- _Activity_
From the text about Arlo Guthrie and Carnegie Hall, list the first names of all the Guthries it names as taking part in Saturday's show.

- _Text provided_
1967 also saw 19-year-old Arlo Guthrie, son of the beloved folk troubadour Woody Guthrie, release his debut album, Alice’s Restaurant. It would go on to be another storied classic, with an 18-minute opening track called “Alice’s Restaurant Massacree” wherein Guthrie tells a Thanksgiving day story about getting caught dumping trash illegally after the dump is closed for the holiday. The illegal dumping winds up saving Guthrie from Vietnam after he visits the draft office later in the song. “I’m Sittin’ here on the bench, I mean I’m sittin’ here on the Group W bench,” he sings, “Cause you want to know if I’m moral enough join the army, burn women, kids, houses and villages after being a litterbug.”

The song became an anti-war fable, a talking number in a style championed by countless others in the folk community, along with Grisman and Garcia on Not For Kids Only. Guthrie’s debut went on to spawn a film, and even a cookbook written by the real Alice May Brock herself. The old Trinity Church that features prominently in the Thanksgiving story would later come to be a part of the Guthrie’s continued presence in Stockbridge, Massachusetts.

Another Thanksgiving tradition was born that year, too, when Guthrie first performed at New York’s Carnegie Hall. Each year he’d share the stage with the likes of Pete Seeger, Bob Dylan, Judy Collins and members of the Guthrie family, bringing his community together in song. 50 years and 55 performances later, the Guthries return for the Thanksgiving tradition on Saturday as part of their Re:Generation Tour. Arlo will sing his songs alongside his kids Abe, whose accompanied him on keyboards since the ‘80s, and Sarah Lee, who brings a celebrated catalog from her own two-decades long career. Cathy, Annie, and other Guthries will also join in on the family tradition.

“The road continues to beckon and the kids, with kids of their own, are hearing the call of their own thoughts,” says Guthrie. “Onward!”

Relix caught up with Guthrie over email to learn what it feels like to keep the Thanksgiving Carnegie Hall tradition alive, how he sees folk and protest songs in the modern world, and the tastiest dish of Alice May Brock’s that he ever ate.


This Carnegie Hall tradition is maybe a different vibe than someone unfamiliar with the tradition would normally associate with you.

Carnegie Hall is very unique indeed, in that it was built to highlight the classical format of symphonic orchestras. But, for us it’s an exception. Most of the theaters we play these days were built as vaudeville venues and for a wide variety of entertainment. I love the format, and the tradition in addition to the physical spaces. I’m at home pretty much anywhere, but I do love being a link in a long chain of entertainers who’ve gone through these venues.

- _Supplied records_
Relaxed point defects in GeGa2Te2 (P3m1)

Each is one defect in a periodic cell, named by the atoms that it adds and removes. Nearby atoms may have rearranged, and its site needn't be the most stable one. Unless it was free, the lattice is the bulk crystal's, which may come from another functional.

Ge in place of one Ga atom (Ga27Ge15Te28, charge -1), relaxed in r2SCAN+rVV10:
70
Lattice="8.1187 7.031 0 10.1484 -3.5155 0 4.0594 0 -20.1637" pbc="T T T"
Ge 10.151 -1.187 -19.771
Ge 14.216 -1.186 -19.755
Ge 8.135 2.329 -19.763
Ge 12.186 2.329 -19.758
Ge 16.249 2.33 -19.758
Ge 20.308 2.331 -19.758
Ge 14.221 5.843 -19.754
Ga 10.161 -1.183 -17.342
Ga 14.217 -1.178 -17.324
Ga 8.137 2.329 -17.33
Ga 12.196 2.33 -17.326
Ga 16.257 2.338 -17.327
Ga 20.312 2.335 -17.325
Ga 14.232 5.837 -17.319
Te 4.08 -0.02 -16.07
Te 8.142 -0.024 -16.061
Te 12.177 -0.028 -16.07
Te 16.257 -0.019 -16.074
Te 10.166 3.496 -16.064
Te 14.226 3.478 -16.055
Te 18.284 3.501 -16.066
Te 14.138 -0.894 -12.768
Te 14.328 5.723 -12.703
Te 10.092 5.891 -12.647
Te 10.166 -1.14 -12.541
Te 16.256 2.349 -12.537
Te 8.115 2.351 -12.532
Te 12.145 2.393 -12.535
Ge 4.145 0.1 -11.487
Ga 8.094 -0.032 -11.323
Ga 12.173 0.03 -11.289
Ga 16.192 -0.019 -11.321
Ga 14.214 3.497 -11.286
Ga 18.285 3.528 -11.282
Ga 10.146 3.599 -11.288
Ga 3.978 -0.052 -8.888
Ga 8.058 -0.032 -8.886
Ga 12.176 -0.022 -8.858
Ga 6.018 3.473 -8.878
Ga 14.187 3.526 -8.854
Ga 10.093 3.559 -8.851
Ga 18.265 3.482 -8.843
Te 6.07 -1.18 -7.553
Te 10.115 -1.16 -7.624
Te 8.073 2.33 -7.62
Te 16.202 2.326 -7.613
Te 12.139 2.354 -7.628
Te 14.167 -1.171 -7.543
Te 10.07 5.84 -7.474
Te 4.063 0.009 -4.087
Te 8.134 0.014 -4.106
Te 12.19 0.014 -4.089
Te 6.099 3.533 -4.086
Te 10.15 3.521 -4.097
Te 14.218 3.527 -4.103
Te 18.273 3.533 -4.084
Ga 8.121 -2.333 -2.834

...

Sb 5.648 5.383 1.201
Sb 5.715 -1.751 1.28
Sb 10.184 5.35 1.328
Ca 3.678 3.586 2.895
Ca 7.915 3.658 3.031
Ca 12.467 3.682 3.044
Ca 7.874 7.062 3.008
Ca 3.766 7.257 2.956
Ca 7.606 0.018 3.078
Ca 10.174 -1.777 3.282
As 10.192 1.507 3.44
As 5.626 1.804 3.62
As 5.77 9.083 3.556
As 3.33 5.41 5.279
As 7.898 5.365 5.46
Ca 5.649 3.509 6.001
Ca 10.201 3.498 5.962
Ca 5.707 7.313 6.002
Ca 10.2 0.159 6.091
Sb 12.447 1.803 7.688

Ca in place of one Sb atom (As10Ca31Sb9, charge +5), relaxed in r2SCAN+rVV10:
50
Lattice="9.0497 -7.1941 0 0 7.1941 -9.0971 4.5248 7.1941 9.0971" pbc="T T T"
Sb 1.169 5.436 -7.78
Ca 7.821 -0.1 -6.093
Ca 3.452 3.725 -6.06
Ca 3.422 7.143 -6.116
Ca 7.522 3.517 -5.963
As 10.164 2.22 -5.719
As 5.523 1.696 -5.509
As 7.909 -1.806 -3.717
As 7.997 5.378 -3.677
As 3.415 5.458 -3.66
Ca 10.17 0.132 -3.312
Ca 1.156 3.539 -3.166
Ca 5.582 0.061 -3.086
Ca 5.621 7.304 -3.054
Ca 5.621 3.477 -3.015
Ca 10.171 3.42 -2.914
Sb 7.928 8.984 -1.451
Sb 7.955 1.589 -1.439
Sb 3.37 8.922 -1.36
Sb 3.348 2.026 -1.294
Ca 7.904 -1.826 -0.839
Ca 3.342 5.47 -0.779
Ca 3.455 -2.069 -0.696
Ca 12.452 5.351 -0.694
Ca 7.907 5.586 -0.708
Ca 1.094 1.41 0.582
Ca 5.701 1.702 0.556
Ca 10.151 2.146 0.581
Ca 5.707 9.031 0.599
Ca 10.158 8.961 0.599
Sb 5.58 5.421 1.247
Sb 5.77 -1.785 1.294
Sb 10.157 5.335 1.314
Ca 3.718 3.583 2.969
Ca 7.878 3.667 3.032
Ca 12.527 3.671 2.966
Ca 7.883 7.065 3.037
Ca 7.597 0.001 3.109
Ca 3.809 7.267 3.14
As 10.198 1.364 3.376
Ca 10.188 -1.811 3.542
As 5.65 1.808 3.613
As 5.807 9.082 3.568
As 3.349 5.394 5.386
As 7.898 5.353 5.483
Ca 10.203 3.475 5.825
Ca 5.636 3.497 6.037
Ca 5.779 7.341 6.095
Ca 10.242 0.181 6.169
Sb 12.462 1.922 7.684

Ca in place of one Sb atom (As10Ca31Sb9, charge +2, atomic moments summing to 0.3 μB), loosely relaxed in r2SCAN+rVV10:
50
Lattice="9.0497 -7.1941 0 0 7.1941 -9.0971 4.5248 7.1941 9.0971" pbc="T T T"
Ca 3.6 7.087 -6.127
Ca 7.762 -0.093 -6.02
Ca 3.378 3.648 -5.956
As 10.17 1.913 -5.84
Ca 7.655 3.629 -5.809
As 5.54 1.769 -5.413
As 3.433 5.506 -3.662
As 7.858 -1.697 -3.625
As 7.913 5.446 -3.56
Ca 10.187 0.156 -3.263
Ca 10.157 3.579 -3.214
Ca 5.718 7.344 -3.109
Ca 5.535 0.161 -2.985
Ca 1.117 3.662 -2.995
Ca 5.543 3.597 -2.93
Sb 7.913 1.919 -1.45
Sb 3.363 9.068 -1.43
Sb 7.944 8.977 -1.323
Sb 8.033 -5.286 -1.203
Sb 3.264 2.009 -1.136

* * *

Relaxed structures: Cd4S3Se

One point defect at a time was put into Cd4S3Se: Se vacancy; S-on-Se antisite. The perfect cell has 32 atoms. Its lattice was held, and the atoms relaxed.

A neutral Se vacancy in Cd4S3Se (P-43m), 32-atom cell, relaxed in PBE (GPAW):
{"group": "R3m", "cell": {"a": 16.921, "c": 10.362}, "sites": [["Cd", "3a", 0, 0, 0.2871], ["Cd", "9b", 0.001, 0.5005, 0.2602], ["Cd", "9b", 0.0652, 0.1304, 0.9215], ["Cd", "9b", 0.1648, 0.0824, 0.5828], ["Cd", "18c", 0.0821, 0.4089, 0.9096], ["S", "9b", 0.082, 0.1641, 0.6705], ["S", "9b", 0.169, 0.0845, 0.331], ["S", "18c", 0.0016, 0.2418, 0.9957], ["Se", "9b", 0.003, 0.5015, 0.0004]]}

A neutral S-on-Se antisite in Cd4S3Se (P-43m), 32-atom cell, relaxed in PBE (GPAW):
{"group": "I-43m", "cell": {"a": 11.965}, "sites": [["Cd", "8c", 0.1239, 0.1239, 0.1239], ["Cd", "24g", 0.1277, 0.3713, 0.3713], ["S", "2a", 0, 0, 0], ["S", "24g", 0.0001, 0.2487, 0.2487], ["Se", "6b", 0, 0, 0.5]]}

- _Response below_
Arlo, Abe, Sarah Lee, Cathy, Annie